Abstract Soil respiration is the second largest flux of carbon between terrestrial ecosystems and the atmosphere and it is substantially sensitive to climate change. Monitoring CO2 efflux and its upscaling from field measurements to the ecosystem level is a complex task, due to the high spatial and temporal variability of the fluxes. Human intervention, e.g. through forest harvest, may change both CO2 efflux and its spatial heterogeneity. The objective of our study was to quantify spatial heterogeneity of soil CO2 efflux within and among plots distributed within a topographically variable sessile oak forest stand before and after harvesting. Forest floor CO2 efflux, soil temperature and soil water content were measured monthly in a sessile oak forest during two growing seasons: one before and one after harvesting. Stand structure characteristics (gap fraction, leaf area index, tree number and size) and the amount of understory also were determined. Relationships between individual variables and spatial heterogeneity were analyzed.
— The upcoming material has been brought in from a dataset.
crystal & case & method & remark & Br 3d5/2 BE shift (reference: Br attached to Hf in HfBr$_4$ vapor) [eV] \\
\hline
hydroxylated m-HfO$_2$($\bar{1}$11) with terminal and bridging OH coverages of 2.3 and 2.3 nm⁻² & Br atom (in Br3Hf; bonded to Hf) of the adsorbed product of the step O-H* + HfBr4 → O-HfBr3* + HBr, coverage 0.76 per nm² & HSE06 ΔSCF on r2SCAN+rVV10 geometries & not checked against measurements; the product may have lower forms & -2.19 \\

The small-scale spatial heterogeneity (expresses as the coefficient of variation) of forest floor CO2 efflux and soil water content (SWC) in the undisturbed forest was low, at maximum 0.22 and 0.13, respectively. Studied variables had no effect on spatial heterogeneity of forest floor CO2 efflux except for the amount of understorey vegetation which positively correlated with forest floor CO2 efflux. Although the studied forest was situated in topographically variable terrain, we observed that inter-plot heterogeneity of forest floor CO2 efflux was lower than that within plots. Stand harvest increased the intra-plot heterogeneity of forest floor CO2 efflux but did not affect the inter-plot heterogeneity. This leads to the conclusion that the number of positions within an individual plot should increase after harvest but the number of plots may remain unchanged to determine adequately ecosystem forest floor CO2 efflux.